In fact, Microsoft Teams was conceived as a close-knit model pitched in February 2015 to compete for business interest against Slack and Hipchat. Brian MacDonald, head of Microsoft Teams, wanted to go to offsite locations to learn more about what businesses would need for their tools. One of these, as you might have guessed, was a fruit farm in Hawaii. The other, a Las Vegas hotel room where the engineering team bunkered down.

The idea was to simulate a digital workspace that incorporated global offices and a need for remote tools. Apparently, their month at each location proved just what the coder ordered with a working prototype already built as of April 2015. According to Jigar Thakkar, engineer head of Microsoft Teams, using the early build daily helped them make it that much better.

“Every Friday we used to have these 60-second demos,” explains Jigar Thakkar, head of engineering for Microsoft Teams. “Every developer on the team would come and demo what they had built in that week to all the developers, program managers, and designers.

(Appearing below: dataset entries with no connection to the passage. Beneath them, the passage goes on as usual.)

Computed values

With DFT (r2SCAN), we obtain for CaLa2S4 (I-42d, #122) (at 300 K) a cubic anharmonicity of the forces at classical thermal amplitudes as a percentage of the harmonic term of 16, a 100 × τ_4ph⁻¹/τ_total⁻¹ for heat-carrying modes of 9 and a tunnelling contribution as a percentage of thermal conductivity of 14. With DFT (r2SCAN), we obtain for GeSiO4 (I-4) an αe of 1.88, an electron polaron binding energy of 157 meV, an effective mass of the electron polaron of 0.77 mₑ and an effective LO phonon energy ħω_LO of 82 meV. With DFT (r2SCAN), we obtain for ferroelectric orthorhombic ZrO2 a temperature derivative of thermal pressure in the a direction at room temperature of 4.7 MPa/K, a compressive thermal stress along b per unit temperature rise in a fixed cell at room temperature of 4.5 MPa/K and a compressive thermal stress along c per unit temperature rise in a fixed cell at room temperature of 4.3 MPa/K. Calculations on holes in CaGeO3 perovskite (Pnma) with r2SCAN + spin-orbit coupling yield a 300 K Seebeck coefficient when doped to 1e+18 carriers per cubic centimeter of 674 μV K⁻¹, a 300 K Seebeck coefficient when doped to 1e+19 carriers per cubic centimeter of 476 μV K⁻¹, a 300 K Seebeck coefficient when doped to 1e+20 carriers per cubic centimeter of 283 μV K⁻¹ and a 300 K Seebeck coefficient when doped to 1e+21 carriers per cubic centimeter of 124 μV K⁻¹.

Computed values

1. Zr6Al7 (R-3m): r²SCAN N_4d(EF) of Zr in states/(eV·Zr atom) 0.87, N_3p(EF) of Al in states/(eV·Al atom) 0.091
2. Sc6ZnIn (P4/mmm): r²SCAN N_3d(EF) of Sc in states/(eV·Sc atom) 0.94, N_3d(EF) of Zn in states/(eV·Zn atom) 0.015, N_5s(EF) of In in states/(eV·In atom) 0.006, N_5p(EF) of In in states/(eV·In atom) 0.15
Calculations on PdMn3 (10-11) [P6_3/mmc] with r2SCAN yield a surface energy of 1.52 J/m². Calculations on InZn2N [P3m1] with r2SCAN yield a volume of 17.5 Å³ per atom. Calculations on Cs2Cu3AuF11 [P1] with r2SCAN+U yield a density of 4.93 g/cm³. With r2SCAN, we obtain for Cu2RuO5 [P1] a density of 6.30 g/cm³, an energy above competing phases of 60 meV/atom, a cohesive energy of 4.33 eV/atom and a states at Fermi level of 0.11 per eV per atom. Calculations on thiospinel Co2NiS4 with r2SCAN with the coupling to phonons yield a Sommerfeld coefficient γ in r2SCAN of 10.37 mJ/(mol K²). With r2SCAN, we obtain for Fe3O2F4 [P42/mnm] a largest atomic moment of 3.73 μB, a magnetisation of 0.00 T, a size of the spin polarisation at Fermi level of 0.00 % and a lead of parallel spins over the best other order of -181.7 meV per magnetic atom. Calculations on Sc2Ta2N [P4/nmm] with r2SCAN yield a formation energy of -0.83 eV per atom. Calculations on CoRuO2(BO3) [P212121] with r2SCAN+U yield a formation energy of -1.65 eV per atom. Calculations on ZnFe2W [Fm-3m] with r2SCAN yield a largest atomic moment of 2.41 μB, a magnetisation of 0.00 T, a size of the spin polarisation at Fermi level of 0.00 % and a lead of parallel spins over the best other order of -315 meV per magnetic atom. With r2SCAN+U, we obtain for FeMnCu4O6 [Cm] a calculated least direct gap of 0.96 eV. Calculations on Sb4Te2S [R-3m] with r2SCAN+rVV10 yield a formation energy of -0.12 eV per atom. With r2SCAN+U+rVV10, we obtain for MnBr2 [P-3m1] a net magnetic moment of 1.30 μB per atom.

Calculated properties

Sb2SeSTe (P2/m)
functional: LDA
remark: doubtful: it includes the strain energy of another functional's geometry
energy of formation: -0.2 eV/atom

lacunar spinel Mo4GaSe8, neutral Se vacancy (3-fold site), vs. pure elements, 26 atoms/cell
functional: PET-OMat-S (machine-learned potential)
defect formation energy: 3.3 eV

(100)-oriented SnSi2CGe2 surface (Imm2), t_film = 7.5 Å
functional: LDA
mean distance to the nearest neighbour: 2.065 Å
distance between the film's outermost nuclei: 6.414 Å
shortest distance between two atoms: 1.768 Å

gaspéite (nickel carbonate), N on the O site, 16.7% N doping
functional: r2SCAN
remark: not the ground state; doubtful: the moment doesn't fit the electron count, so bands are partly filled on this k-mesh
net spin moment of the cell: 4.179 μB
largest spin moment on one atom: 1.589 μB

WMoGe2Si2 (P4mm), neutral Si vacancy (next to 5 Ge, 4 Mo and 1 W), vs. pure elements, 24 atoms/cell
functional: PBEsol
defect formation energy: 2.4 eV

(0001)-oriented rhombohedral antimony surface, t_film = 14.7 Å
functional: PBEsol+SOC
remark: doubtful: it includes the strain energy of another functional's geometry
surface energy: 0.3 J/m2

NbSiC2 (P3m1)
functional: PBE
density of states within about 0.4 eV of the Fermi level: 0.227 states/eV per atom

HfWTi2O8 (Cmm2), neutral Ti vacancy (site 2 of 2), vs. pure elements, 24 atoms/cell
functional: LDA
remark: doubtful: it includes the strain energy of another functional's geometry
defect formation energy: 4.4 eV

(11-20)-oriented WSiC2 surface (R3m), t_film = 9.3 Å
functional: WC
remark: doubtful: it includes the strain energy of another functional's geometry
surface energy: 2.2 J/m2

(010)-oriented GeSi2N4 surface (P21/m), t_film = 7.4 Å
functional: PBEsol
ionization energy: 5.9 eV

TiVNb2O8 (Immm)
functional: PBEsol
energy of formation: -2.8 eV/atom

W2TaMoGe2Si6 (I4mm)
functional: MACE-MPA-0 (machine-learned potential)
bulk modulus: 246 GPa

wurtzite cadmium selenide, neutral Se vacancy, cell size N_atoms = 36
functional: HSE06
computed widest gap near the Fermi level: 2.416 eV
computed gap between filled and empty levels: 2.416 eV
measured: undoped CdSe (hexagonal, P63mc): band gap 1.74 eV

ordered InTe0.5Se0.5 (R3m), 2D sheet, 1-layer slab
functional: HSE06@PBE
computed band gap: 1.7 eV

WTi5C6 (C2/m)
functional: LDA
shortest distance between two atoms: 2.118 Å

CoNi3Si4 (R3), Ga on the Si site (next to 1 Co, 6 Ni and 6 Si), 1 of 16 replaced
functional: PBE
substitution energy: -0.2 eV

tetragonal strontium titanate (I4/mcm)
functional: r2SCAN
volume: 12 Å³/atom
measured: volume 11.84 Å³/atom (diffraction)

InGaSeS (P3m1)
functional: PBE+D3(BJ)
volume: 25 Å³/atom

CoNiAl2, slab cut parallel to the (110) plane, ~10 Å thick, outermost Al replaced by Cu
functional: r2SCAN
remark: doubtful
work function: 4.8 eV

TaNbC2 (P-6m2), (11-20) surface, 3.7 Å film
functional: BLYP
work function: 3.4 eV

(0001)-oriented t-tellurium surface, t_film = 6.0 Å
functional: LDA
electron affinity: 5.0 eV
measured: Te (hexagonal, P3121): electron affinity 4.44 eV

BiSb, (11-20) film, about 9 Å thick
functional: PBE
lattice constant a: 4.720 Å
lattice constant b: 7.775 Å
mean distance to the nearest neighbour: 3.003 Å
height between the outermost atoms: 7.103 Å

LaHg2 (P6/mmm)
functional: PBEsol
volume: 25 Å³/atom
measured: volume 25.83 Å³/atom (diffraction)

Al2Cu (P-3m1), Co on the Cu site, 1 of 9 replaced
functional: PBEsol
substitution energy: -0.3 eV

Week after week we’d see the whole product coming together very quickly.”

When they weren’t using the prototype of Microsoft Teams, they also used competitor products to compare the two. The Teams focus on business integration in Office 365, however, makes it unique to its predecessors. It already has 150 third-party integrations and over 50,000 organizations have adopted Microsoft Teams. All before it even went generally available just earlier today.